LABOR PROMISES TO PROTECT WORKERS IN THE ILLAWARRA FROM WAGE THEFT

07 August 2017

Labor Leader Luke Foley has met with young workers in Wollongong to hear their concerns about wage theft while outlining his comprehensive plan to eliminate the exploitation of vulnerable employees.

Labor Leader Luke Foley has met with young workers in Wollongong to hear their concerns about wage theft while outlining his comprehensive plan to eliminate the exploitation of vulnerable employees.

 

Mr Foley unveiled the plan during the NSW Annual Labor Conference, which will target unscrupulous employers and attract the heaviest penalties in Australia as well as jail terms for individuals.

 

In addition to a comprehensive five point plan, NSW Labor will:

 

  • Require businesses to publicly display minimum wages rates paid to staff with their business registration where patrons and public can see;
  • Place businesses found to have breached the law on a public “name and shame” register, and make them ineligible to participate in future contracts with the NSW Government;
  • Ensure disputes and other issues regarding apprenticeships and vocational training which are regulated by State law can be heard in the Industrial Relations Commission

 

Mr Foley, Shadow Industrial Relations Minister Adam Searle and Wollongong MP Paul Scully met with Ashleigh Mounser, who bravely campaigned on behalf of workers in the Illawarra on the unfortunate widespread practice of wage theft within certain sectors of the local community. The Wollongong University student then collected stories from other affected workers to take to the Fair Work Ombudsman.

 

Labor’s comprehensive package to outlaw the exploitation of workers, the majority of whom are young and have recently entered the workforce, will protect people like Ashleigh and other workers in the Illawarra.

 

Supporting Labor’s tough reforms is local business owner Mani Rosete, who operates San Churro Wollongong and says every single one of his employees who came from him from another job had been underpaid.
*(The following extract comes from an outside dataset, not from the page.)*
in Ni₂, NiP at 0.4 Å, P at 1.0 Å, Ni at 1.3 Å", "Lu ends, before relaxing and in one cell of its face, in Lu, Lu at 2.7 Å"], "other_endings": [], "bonding": "shortest distance across 2.53 Å (Lu–Ni, the film's atom first); contacts within 1.17 times their covalent radii and 0.7 Å of both atoms' shortest: Lu–Ni 31.9 per nm² at 2.53–3.29 Å, Lu–P 11.9 per nm² at 2.76–3.17 Å", "structure": {"cell_A": [[-10.792, -6.254, 0.0], [10.792, -6.254, 0.0], [0.0, 0.0, 38.4]], "symbols": "Ni Ni P Ni P Ni Ni Ni Ni Ni Ni P Ni P Ni Ni Ni Ni P Ni P Ni Ni Ni Ni Ni Ni P Ni P Ni Ni Ni Ni P Ni P Ni Ni Ni Ni Ni Ni P Ni P Ni Ni Ni Ni P Ni P Ni Ni Ni Ni Ni Ni P Ni P Ni Ni Ni Ni P Ni P Ni Ni Ni Ni Ni Ni P Ni P Ni Ni Ni Ni P Ni P Ni Ni Ni Ni Ni Ni P Ni P Ni Ni Ni Ni P Ni P Ni Ni Ni Ni Ni Ni P Ni P Ni Ni Ni Ni P Ni P Ni Ni Ni Ni Ni Ni P Ni P Ni Ni Ni Ni P Ni P Ni Ni Ni Ni Ni Ni P Ni P Ni Ni Ni Ni P Ni P Ni Ni Ni Ni Ni Ni P Ni P Ni Ni Lu Lu Lu Lu Lu Lu Lu Lu Lu Lu Lu Lu Lu Lu Lu Lu Lu Lu Lu Lu Lu Lu Lu Lu Lu Lu Lu Lu Lu Lu Lu Lu Lu Lu Lu Lu Lu Lu Lu Lu Lu Lu Lu Lu Lu Lu Lu Lu Lu Lu Lu Lu Lu Lu Lu Lu Lu Lu Lu Lu Lu Lu Lu Lu Lu", "substrate_atoms": 160, "positions_from_the_learned_potential_A": [[7.67, -7.14, 7.32], [-2.14, -3.3, 7.36], [-0.97, -1.52, 7.49], [-3.21, -5.59, 7.6], [-5.36, -5.05, 7.91], [-4.22, -3.22, 8.39], [6.48, -6.92, 9.39], [-2.17, -1.93, 9.45], [-2.17, -4.32, 9.75], [-4.33, -5.55, 9.88], [-4.27, -2.91, 10.78], [-1.16, -1.03, 11.11], [7.48, -6.89, 11.69], [-5.32, -4.61, 11.64], [-2.18, -2.8, 12.01], [-3.14, -5.21, 12.06], [-0.98, -1.02, 13.37], [-4.32, -3.44, 13.39], [7.65, -7.89, 13.75], [-5.48, -5.58, 13.72], [-3.34, -5.17, 14.39], [-2.12, -3.32, 14.68], [8.61, -6.92, 15.52], [6.45, -8.22, 15.6], [-4.31, -4.3, 16.16], [-2.14, -5.56, 16.18], [-2.15, -2.95, 17.08], [7.41, -7.36, 17.36], [9.46, -6.88, 17.93], [-3.11, -4.65, 18.12], [-4.34, -2.83, 18.38], [-5.42, -5.24, 18.33], [1.19, -0.89, 7.32], [2.18, -3.3, 7.36], [-7.45, -7.77, 7.49], [1.1, -5.59, 7.6], [-1.04, -5.05, 7.91], [0.1, -3.22, 8.39], [0.01, -0.67, 9.39], [2.14, -1.93, 9.45], [2.15, -4.32, 9.75], [-0.01, -5.55, 9.88], [0.04, -2.91, 10.78], [-7.64, -7.29, 11.11], [1.0, -0.63, 11.69], [-1.0, -4.61, 11.64], [2.14, -2.8, 12.01], [1.18, -5.21, 12.06], [-7.47, -7.29, 13.37], [-0.03, -3.42, 13.38], [1.15, -1.61, 13.79], [-1.21, -5.58, 13.76], [0.98, -5.2, 14.31], [2.19, -3.34, 14.6], [-8.64, -6.86, 15.54], [-0.04, -1.85, 15.66], [-0.04, -4.23, 15.95], [2.16, -5.56, 16.08], [2.24, -2.74, 16.91], [1.02, -0.9, 17.45], [-7.6, -6.77, 18.03], [1.25, -4.49, 17.8], [0.05, -2.71, 18.09], [-0.8, -5.13, 18.19], [3.35, -7.14, 7.32], [4.34, -9.55, 7.36], [5.5, -7.77, 7.49], [-7.53, -5.59, 7.6], [1.12, -11.31, 7.91], [2.26, -9.47, 8.39], [2.17, -6.92, 9.39], [4.3, -8.18, 9.45], [-6.49, -4.32, 9.75], [-8.65, -5.55, 9.88], [2.2, -9.17, 10.78], [5.31, -7.29, 11.11], [3.16, -6.89, 11.69], [1.16, -10.87, 11.64], [4.3, -9.05, 12.01], [-7.45, -5.21, 12.06], [5.51, -7.3, 13.35], [2.14, -9.68, 13.37], [3.33, -7.89, 13.75], [0.94, -11.83, 13.76], [-7.64, -5.2, 14.29], [4.36, -9.59, 14.65], [4.34, -6.91, 15.49], [2.13, -8.16, 15.59], [2.08, -10.53, 15.92], [-6.45, -5.56, 16.07], [4.49, -9.03, 17.0], [3.18, -7.22, 17.32], [5.35, -6.75, 18.01], [-7.41, -4.51, 17.74], [2.2, -9.03, 18.03], [1.24, -11.32, 18.23], [-5.28, -7.14, 7.32], [-4.3, -9.55, 7.36], [-3.13, -7.77, 7.49], [5.42, -5.59, 7.6], [3.28, -5.05, 7.91], [4.41, -3.22, 8.39], [-6.47, -6.92, 9.39], [-4.33, -8.18, 9.45], [6.46, -4.32, 9.75], [4.3, -5.55, 9.88], [4.36, -2.91, 10.78], [-3.32, -7.29, 11.11], [-5.48, -6.89, 11.69], [3.32, -4.61, 11.64], [-4.34, -9.05, 12.01], [5.5, -5.21, 12.06], [-3.13, -7.28, 13.36], [4.31, -3.43, 13.36], [-5.3, -7.88, 13.74], [3.13, -5.59, 13.73], [5.32, -5.19, 14.29], [-4.27, -9.58, 14.65], [-4.32, -6.91, 15.49], [-6.52, -8.18, 15.57], [4.25, -4.29, 15.94], [6.49, -5.59, 16.05], [-4.25, -9.09, 17.0], [-5.54, -7.28, 17.3], [-3.45, -6.82, 17.9], [5.48, -4.57, 17.75], [4.3, -2.83, 18.14], [3.28, -5.22, 18.28], [-0.96, -7.14, 7.32], [0.02, -9.55, 7.36], [1.19, -7.77, 7.49], [-1.06, -11.85, 7.6], [7.59, -5.05, 7.91], [-2.06, -9.47, 8.39], [-2.15, -6.92, 9.39], [-0.02, -8.18, 9.45], [-0.01, -10.58, 9.75], [8.62, -5.55, 9.88], [-2.12, -9.17, 10.78], [0.99, -7.29, 11.11], [-1.16, -6.89, 11.69], [7.63, -4.61, 11.64], [-0.02, -9.05, 12.01], [-0.98, -11.46, 12.06], [1.17, -7.29, 13.37], [-2.17, -9.68, 13.39], [-1.0, -7.87, 13.78], [7.47, -5.58, 13.72], [-1.19, -11.43, 14.37], [0.03, -9.58, 14.64], [-0.0, -6.9, 15.54], [-2.18, -8.14, 15.66], [-2.2, -10.51, 16.07], [-0.04, -11.8, 16.2], [0.01, -9.16, 17.0], [-1.12, -7.25, 17.43], [1.03, -6.85, 17.98], [-1.06, -10.85, 18.05], [-2.2, -8.96, 18.22], [7.54, -5.22, 18.25], [7.15, -7.1, 31.08], [5.78, -8.56, 28.43], [7.16, -7.12, 25.7], [5.74, -8.5, 23.02], [7.17, -7.13, 20.25], [10.47, -6.14, 31.08], [-1.69, -1.35, 28.43], [10.48, -6.15, 25.7], [-1.73, -1.35, 22.99], [10.58, -6.31, 20.27], [-1.15, -3.25, 31.08], [-2.52, -4.71, 28.43], [-1.14, -3.27, 25.7], [-2.44, -4.72, 23.05], [-1.44, -3.27, 20.08], [-7.79, -5.18, 31.08], [-9.16, -6.64, 28.43], [-7.78, -5.19, 25.7], [-9.13, -6.71, 23.03], [-7.77, -5.26, 20.4], [2.17, -2.29, 31.08], [0.8, -3.75, 28.43], [2.18, -2.31, 25.7], [0.79, -3.71, 22.92], [2.22, -2.49, 19.83], [1.34, -5.66, 31.08], [-0.03, -7.12, 28.43], [1.35, -5.67, 25.7], [-0.07, -7.19, 22.99], [1.31, -5.71, 20.38], [-4.47, -4.22, 31.08], [-5.84, -5.68, 28.43], [-4.46, -4.23, 25.7], [-5.85, -5.73, 23.11], [-4.5, -4.33, 20.63], [-5.3, -7.58, 31.08], [4.12, -2.79, 28.43], [-5.29, -7.6, 25.7], [4.11, -2.77, 22.94], [-5.26, -7.62, 20.07], [4.66, -4.7, 31.08], [3.29, -6.16, 28.43], [4.67, -4.71, 25.7], [3.29, -6.18, 23.02], [4.78, -4.78, 20.44], [3.83, -8.07, 31.08], [2.46, -9.52, 28.43], [3.84, -8.08, 25.7], [2.48, -9.48, 22.91], [3.94, -8.16, 19.89], [-1.98, -6.62, 31.08], [-3.35, -8.08, 28.43], [-1.97, -6.63, 25.7], [-3.38, -8.03, 23.0], [-1.98, -6.66, 20.19], [-2.81, -9.99, 31.08], [6.61, -5.19, 28.43], [-2.8, -10.0, 25.7], [6.65, -5.19, 23.11], [-2.75, -10.08, 20.49], [0.51, -9.03, 31.08], [-0.86, -10.49, 28.43], [0.52, -9.04, 25.7], [-0.75, -10.53, 22.99], [0.37, -9.09, 19.88]], "relaxed_positions_A": [[7.67, -7.14, 7.32], [-2.14, -3.3, 7.36], [-0.97, -1.52, 7.49], [-3.21, -5.59, 7.6], [-5.36, -5.05, 7.91], [-4.22, -3.22, 8.39], [6.48, -6.92, 9.39], [-2.17, -1.93, 9.45], [-2.17, -4.32, 9.75], [-4.33, -5.55, 9.88], [-4.27, -2.91, 10.78], [-1.16, -1.03, 11.11], [7.48, -6.89, 11.69], [-5.32, -4.61, 11.64], [-2.18, -2.8, 12.01], [-3.14, -5.21, 12.06], [-0.99, -1.02, 13.38], [-4.32, -3.44, 13.4], [7.65, -7.89, 13.76], [-5.49, -5.59, 13.73], [-3.33, -5.17, 14.4], [-2.12, -3.31, 14.7], [8.61, -6.91, 15.53], [6.44, -8.21, 15.61], [-4.32, -4.3, 16.16], [-2.15, -5.54, 16.21], [-2.15, -2.96, 17.1], [7.42, -7.35, 17.36], [9.48, -6.9, 17.95], [-3.12, -4.66, 18.16], [-4.34, -2.83, 18.38], [-5.42, -5.26, 18.37], [1.19, -0.89, 7.32], [2.18, -3.3, 7.36], [-7.45, -7.77, 7.49], [1.1, -5.59, 7.6], [-1.04, -5.05, 7.91], [0.1, -3.22, 8.39], [0.01, -0.67, 9.39], [2.14, -1.93, 9.45], [2.15, -4.32, 9.75], [-0.01, -5.55, 9.88], [0.04, -2.91, 10.78], [-7.64, -7.29, 11.11], [1.0, -0.63, 11.69], [-1.0, -4.61, 11.64], [2.14, -2.8, 12.01], [1.18, -5.21, 12.06], [-7.48, -7.29, 13.38], [-0.02, -3.43, 13.39], [1.15, -1.61, 13.79], [-1.21, -5.58, 13.77], [0.99, -5.19, 14.32], [2.2, -3.33, 14.62], [-8.64, -6.86, 15.55], [-0.03, -1.86, 15.67], [-0.03, -4.23, 15.97], [2.17, -5.55, 16.12], [2.25, -2.75, 16.94], [1.04, -0.92, 17.48], [-7.57, -6.79, 18.07], [1.26, -4.51, 17.84], [0.05, -2.73, 18.09], [-0.81, -5.15, 18.19], [3.35, -7.14, 7.32], [4.34, -9.55, 7.36], [5.5, -7.77, 7.49], [-7.53, -5.59, 7.6], [1.12, -11.31, 7.91], [2.26, -9.47, 8.39], [2.17, -6.92, 9.39], [4.3, -8.18, 9.45], [-6.49, -4.32, 9.75], [-8.65, -5.55, 9.88], [2.2, -9.17, 10.78], [5.31, -7.29, 11.11], [3.16, -6.89, 11.69], [1.16, -10.87, 11.64], [4.3, -9.05, 12.01], [-7.45, -5.21, 12.06], [5.51, -7.3, 13.37], [2.14, -9.69, 13.39], [3.32, -7.88, 13.76], [0.95, -11.83, 13.77], [-7.63, -5.19, 14.31], [4.37, -9.57, 14.67], [4.34, -6.9, 15.51], [2.12, -8.16, 15.61], [2.09, -10.53, 15.95], [-6.43, -5.54, 16.09], [4.48, -9.02, 17.02], [3.19, -7.22, 17.35], [5.36, -6.76, 18.03], [-7.39, -4.51, 17.76], [2.2, -9.03, 18.06], [1.27, -11.35, 18.25], [-5.28, -7.14, 7.32], [-4.3, -9.55, 7.36], [-3.13, -7.77, 7.49], [5.42, -5.59, 7.6], [3.28, -5.05, 7.91], [4.41, -3.22, 8.39], [-6.47, -6.92, 9.39], [-4.33, -8.18, 9.45], [6.46, -4.32, 9.75], [4.3, -5.55, 9.88], [4.36, -2.91, 10.78], [-3.32, -7.29, 11.11], [-5.48, -6.89, 11.69], [3.32, -4.61, 11.64], [-4.34, -9.05, 12.01], [5.5, -5.21, 12.06], [-3.13, -7.28, 13.37], [4.31, -3.44, 13.38], [-5.31, -7.88, 13.74], [3.14, -5.59, 13.74], [5.33, -5.19, 14.31], [-4.26, -9.57, 14.66], [-4.31, -6.91, 15.5], [-6.53, -8.18, 15.58], [4.27, -4.29, 15.97], [6.5, -5.56, 16.09], [-4.26, -9.1, 17.02], [-5.53, -7.29, 17.3], [-3.45, -6.84, 17.92], [5.49, -4.58, 17.81], [4.3, -2.84, 18.19], [3.27, -5.23, 18.34], [-0.96, -7.14, 7.32], [0.02, -9.55, 7.36], [1.19, -7.77, 7.49], [-1.06, -11.85, 7.6], [7.59, -5.05, 7.91], [-2.06, -9.47, 8.39], [-2.15, -6.92, 9.39], [-0.02, -8.18, 9.45], [-0.01, -10.58, 9.75], [8.62, -5.55, 9.88], [-2.12, -9.17, 10.78], [0.99, -7.29, 11.11], [-1.16, -6.89, 11.69], [7.63, -4.61, 11.64], [-0.02, -9.05, 12.01], [-0.98, -11.46, 12.06], [1.16, -7.29, 13.38], [-2.17, -9.69, 13.4], [-1.01, -7.87, 13.78], [7.47, -5.59, 13.73], [-1.17, -11.43, 14.39], [0.04, -9.57, 14.66], [-0.01, -6.9, 15.55], [-2.19, -8.15, 15.67], [-2.18, -10.52, 16.09], [-0.04, -11.8, 16.23], [0.02, -9.18, 17.03], [-1.11, -7.27, 17.45], [1.02, -6.87, 18.0], [-1.03, -10.87, 18.11], [-2.19, -8.98, 18.2], [7.56, -5.23, 18.29], [7.14, -7.12, 31.17], [5.77, -8.58, 28.52], [7.15, -7.13, 25.79], [5.75, -8.53, 23.1], [7.17, -7.14, 20.23], [10.46, -6.16, 31.17], [-1.7, -1.36, 28.52], [10.47, -6.17, 25.79], [-1.71, -1.38, 23.05], [10.56, -6.3, 20.26], [-1.16, -3.27, 31.17], [-2.53, -4.73, 28.52], [-1.15, -3.28, 25.79], [-2.45, -4.74, 23.11], [-1.39, -3.3, 20.09], [-7.8, -5.19, 31.17], [-9.17, -6.65, 28.52], [-7.79, -5.21, 25.79], [-9.15, -6.69, 23.1], [-7.78, -5.27, 20.4], [2.16, -2.31, 31.17], [0.79, -3.77, 28.52], [2.17, -2.32, 25.79], [0.82, -3.74, 23.02], [2.2, -2.51, 19.84], [1.33, -5.67, 31.17], [-0.04, -7.13, 28.52], [1.34, -5.69, 25.79], [-0.05, -7.19, 23.06], [1.34, -5.76, 20.38], [-4.48, -4.23, 31.17], [-5.85, -5.69, 28.52], [-4.47, -4.24, 25.79], [-5.85, -5.72, 23.17], [-4.48, -4.31, 20.62], [-5.31, -7.6, 31.17], [4.11, -2.8, 28.52], [-5.3, -7.61, 25.79], [4.1, -2.78, 23.02], [-5.27, -7.62, 20.07], [4.65, -4.71, 31.17], [3.28, -6.17, 28.52], [4.66, -4.72, 25.79], [3.29, -6.16, 23.1], [4.74, -4.78, 20.46], [3.82, -8.08, 31.17], [2.45, -9.54, 28.52], [3.83, -8.09, 25.79], [2.49, -9.49, 22.99], [3.93, -8.19, 19.91], [-1.99, -6.64, 31.17], [-3.36, -8.1, 28.52], [-1.98, -6.65, 25.79], [-3.37, -8.07, 23.06], [-1.97, -6.65, 20.16], [-2.82, -10.0, 31.17], [6.6, -5.21, 28.52], [-2.81, -10.02, 25.79], [6.65, -5.21, 23.15], [-2.74, -10.05, 20.45], [0.5, -9.04, 31.17], [-0.87, -10.5, 28.52], [0.51, -9.05, 25.79], [-0.77, -10.53, 23.05], [0.38, -9.13, 19.9]], "largest_force_eV_per_A": 0.067}, "run_times": ["structure search with the learned potential PET-MAD and D3 (225 atoms): 393 s on 16 vCPUs (AMD EPYC).", "r²SCAN+rVV10 relaxation of a slab in our DFT code, 2 runs (65 to 225 atoms): 684 to 23,683 s each on 16 vCPUs (Intel Xeon).", "r²SCAN+rVV10 single point of a slab in our DFT code (225 atoms): 12,466 s on 60 vCPUs (Intel Xeon).", "r²SCAN+rVV10 relaxation of a slab in our DFT code (160 atoms): 437 s on 16 vCPUs (Intel Xeon).", "r²SCAN+rVV10 single point of a slab in our DFT code (160 atoms): 587 s on 16 vCPUs (Intel Xeon).", "r²SCAN+rVV10 single point of a slab in our DFT code (65 atoms): 641 s on 16 vCPUs (Intel Xeon)."]}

Mr Rosete also took complaints to the Fair Work Ombudsman over concerns so many young people were having negative experiences in the workforce.

 

Quotes attributable to Opposition Leader Luke Foley

 

“Vulnerable young workers are being cheated out of a staggering amount of wages by unscrupulous bosses and it has to stop.  We know the Liberals will never act - but Labor will.

 

We’ll deliver a new wage theft law to criminalise the deliberate failure to pay wages and other entitlements.

 

“Our new laws won’t apply to genuine mistakes. Employers who do the right thing will benefit as they won’t be competing with under-cutting cheats. But we’ll go after that minority whose business model is based on exploitation.”

 

Quotes attributable to Shadow Minister for Industrial Relations Adam Searle

 

“Everyone should be paid fairly and legally for the work they perform. What we have seen here in the Illawarra is widespread abuse of some of the most vulnerable workers – young people who are the future of our community. We pay tribute to the courage of Ashleigh and others who stood up, and to the South Coast Labour Council for supporting them in the quest for their outstanding pay.

 

“Only NSW Labor has a positive plan to combat this abuse. Our plan emerged from discussions held with these young people at our roundtable at the University in February this year. Today I am pleased to report back and say: we have listened and we have acted.”

 

Quotes attributable to Member for Wollongong Paul Scully

 

“I’m very pleased to welcome Luke Foley and Adam Searle, on behalf of my Illawarra Parliamentary colleagues, back to Wollongong with a comprehensive policy package to protect workers from exploitation.

 

“This is a great Labor package and it’s been strengthened by the courage of people like Ashleigh Mounser, a young exploited worker, and Mani Rosete, an ethical business person, who have stood up with the clear message that enough is enough.

 

“It is also recognition of the work of the South Coast Labour Council in shining a light on this issue.

 

“Workers deserve a fair days pay and employers need to do business ethically.”